About this exercise: According to the supplied text on oil company earnings, up to what dollar amount in shares does Exxon plan to buy back by the end of next year?

Supplied text:

Exxon, for example, suffered a historic net loss in 2020, its worst performance in decades.
The record earnings in the first months of this year are leading to big dividends and share buybacks for investors.
Exxon plans to buy back up to $30 billion in shares by the end of next year, triple what it had initially projected.
Other companies, including BP and Chevron, are also returning money to shareholders.
The increased dividends and buybacks reflect the pressure that Big Oil is under from their own investors, who wants these companies to be disciplined in how much they invest in new oil production and instead return money to their shareholders.
After all, the oil sector has often been hit by boom-and-bust cycles.
Oil companies would respond to higher crude prices by sharply increasing production. So much in fact, that companies would end up flooding the market with oil, often leading to a crash in prices – and hefty losses for companies and their investors.
None of this is likely to please many Democrats.
Big Oil CEOs were hauled into a Congressional hearing last month, where House Democrats accused them of gouging consumers by sharply raising gasoline prices, which the executives firmly denied.
Gasoline prices have surged to above $4 a gallon, hitting a record of $4.331 not adjusted for inflation in March, according to price records kept by AAA.
Of course, gas prices are primarily determined by global crude prices, and analysts have long dismissed accusations of price gouging as too simplistic.
At the same time, Big Oil is also under pressure to increase production by the Biden administration, which is looking for a solution to high gasoline prices.
Oil companies are increasing production, but they are doing so measuredly, given the pressure they are under from investors and given that they are constrained by supply chain and staffing challenges.
Chevron said it increased oil and gas production by 10% during the first quarter from a year earlier, and is on pace to boost output for the year.
Leggate, at Bank of America, thinks the criticism being leveled at oil companies is ultimately unfair.
Although oil companies are enjoying bumper profits, he points out that hasn’t always been the case.
“Obviously we hear a lot about the level of profitability for the industry,” he said. “But remember this industry lost a lot of money over the last 5, 6, 7, 10 years. And so if you look at it on a ten-year basis, the industry is still just moving its head above break even.”

Provided material:
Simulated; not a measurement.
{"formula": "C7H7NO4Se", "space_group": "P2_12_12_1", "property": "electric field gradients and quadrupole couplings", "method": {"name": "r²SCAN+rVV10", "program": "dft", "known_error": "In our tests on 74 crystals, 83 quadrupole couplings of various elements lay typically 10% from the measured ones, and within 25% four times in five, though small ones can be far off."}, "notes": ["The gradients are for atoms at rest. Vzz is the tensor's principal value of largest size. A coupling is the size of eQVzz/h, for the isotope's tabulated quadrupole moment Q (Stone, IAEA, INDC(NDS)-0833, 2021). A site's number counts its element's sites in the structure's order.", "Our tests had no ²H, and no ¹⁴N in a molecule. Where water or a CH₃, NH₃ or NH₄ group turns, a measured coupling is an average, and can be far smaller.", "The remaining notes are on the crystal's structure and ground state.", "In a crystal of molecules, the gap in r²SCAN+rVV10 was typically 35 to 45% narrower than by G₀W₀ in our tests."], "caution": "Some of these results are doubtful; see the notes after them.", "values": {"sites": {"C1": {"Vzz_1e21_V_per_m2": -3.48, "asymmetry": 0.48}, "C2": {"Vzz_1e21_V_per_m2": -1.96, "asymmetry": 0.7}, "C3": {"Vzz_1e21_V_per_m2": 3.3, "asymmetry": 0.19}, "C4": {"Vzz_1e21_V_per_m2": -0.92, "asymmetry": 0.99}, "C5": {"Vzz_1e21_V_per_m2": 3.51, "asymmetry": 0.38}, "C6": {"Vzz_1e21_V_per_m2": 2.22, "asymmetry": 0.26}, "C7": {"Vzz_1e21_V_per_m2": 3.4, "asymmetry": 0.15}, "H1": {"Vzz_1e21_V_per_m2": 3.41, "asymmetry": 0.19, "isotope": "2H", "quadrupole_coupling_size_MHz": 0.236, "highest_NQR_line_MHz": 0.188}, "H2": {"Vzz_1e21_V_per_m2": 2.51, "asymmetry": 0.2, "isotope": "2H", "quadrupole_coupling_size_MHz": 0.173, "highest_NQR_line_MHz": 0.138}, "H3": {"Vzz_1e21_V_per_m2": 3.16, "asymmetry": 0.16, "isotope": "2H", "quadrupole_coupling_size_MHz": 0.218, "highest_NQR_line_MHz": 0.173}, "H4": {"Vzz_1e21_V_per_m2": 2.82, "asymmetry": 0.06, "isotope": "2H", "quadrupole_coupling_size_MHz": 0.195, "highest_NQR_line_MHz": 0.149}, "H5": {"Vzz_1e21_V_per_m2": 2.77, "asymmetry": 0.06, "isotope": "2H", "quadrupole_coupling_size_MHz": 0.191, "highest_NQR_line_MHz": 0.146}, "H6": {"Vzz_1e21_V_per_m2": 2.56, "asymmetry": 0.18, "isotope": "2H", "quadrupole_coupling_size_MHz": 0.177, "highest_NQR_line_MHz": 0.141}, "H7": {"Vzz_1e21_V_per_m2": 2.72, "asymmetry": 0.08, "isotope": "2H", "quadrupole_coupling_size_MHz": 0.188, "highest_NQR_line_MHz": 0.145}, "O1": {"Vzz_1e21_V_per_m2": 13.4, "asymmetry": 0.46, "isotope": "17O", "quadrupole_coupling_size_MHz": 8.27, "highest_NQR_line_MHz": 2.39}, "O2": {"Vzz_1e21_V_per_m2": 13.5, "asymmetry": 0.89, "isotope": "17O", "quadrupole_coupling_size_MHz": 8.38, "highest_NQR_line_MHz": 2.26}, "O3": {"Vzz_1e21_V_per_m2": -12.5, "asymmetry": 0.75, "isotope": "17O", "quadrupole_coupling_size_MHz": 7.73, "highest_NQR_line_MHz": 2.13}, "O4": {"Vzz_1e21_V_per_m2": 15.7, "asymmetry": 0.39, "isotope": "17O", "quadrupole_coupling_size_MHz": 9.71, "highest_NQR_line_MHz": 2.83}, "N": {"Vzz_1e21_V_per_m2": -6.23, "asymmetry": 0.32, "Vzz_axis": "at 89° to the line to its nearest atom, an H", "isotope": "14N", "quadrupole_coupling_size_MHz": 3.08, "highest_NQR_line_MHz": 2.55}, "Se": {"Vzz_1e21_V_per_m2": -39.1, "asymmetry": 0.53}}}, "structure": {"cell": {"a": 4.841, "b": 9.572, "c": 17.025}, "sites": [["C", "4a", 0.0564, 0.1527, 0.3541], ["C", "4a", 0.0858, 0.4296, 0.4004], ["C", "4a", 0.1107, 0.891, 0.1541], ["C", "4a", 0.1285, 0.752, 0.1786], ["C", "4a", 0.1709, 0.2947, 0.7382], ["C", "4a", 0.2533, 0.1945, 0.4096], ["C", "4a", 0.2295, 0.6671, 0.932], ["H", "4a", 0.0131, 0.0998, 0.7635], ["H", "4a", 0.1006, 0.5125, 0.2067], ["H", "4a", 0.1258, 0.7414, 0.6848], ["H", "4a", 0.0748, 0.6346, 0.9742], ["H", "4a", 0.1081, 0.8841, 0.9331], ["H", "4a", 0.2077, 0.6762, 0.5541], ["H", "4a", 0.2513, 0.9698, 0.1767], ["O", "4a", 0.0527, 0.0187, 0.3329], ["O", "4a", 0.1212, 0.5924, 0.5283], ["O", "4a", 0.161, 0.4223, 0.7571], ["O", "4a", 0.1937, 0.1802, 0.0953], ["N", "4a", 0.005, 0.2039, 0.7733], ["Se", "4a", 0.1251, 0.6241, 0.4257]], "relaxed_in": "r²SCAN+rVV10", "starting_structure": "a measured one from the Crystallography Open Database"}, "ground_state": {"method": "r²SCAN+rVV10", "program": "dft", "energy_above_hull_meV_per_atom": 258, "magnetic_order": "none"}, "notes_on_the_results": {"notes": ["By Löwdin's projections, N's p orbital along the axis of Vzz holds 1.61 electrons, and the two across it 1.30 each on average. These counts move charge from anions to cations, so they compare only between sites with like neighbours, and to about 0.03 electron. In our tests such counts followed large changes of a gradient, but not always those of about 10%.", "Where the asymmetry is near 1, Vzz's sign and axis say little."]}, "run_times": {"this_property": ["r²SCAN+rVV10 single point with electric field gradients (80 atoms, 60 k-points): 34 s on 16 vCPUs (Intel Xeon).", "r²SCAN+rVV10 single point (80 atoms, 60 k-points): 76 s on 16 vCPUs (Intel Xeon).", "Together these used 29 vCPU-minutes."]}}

Written response: Up to $30 billion.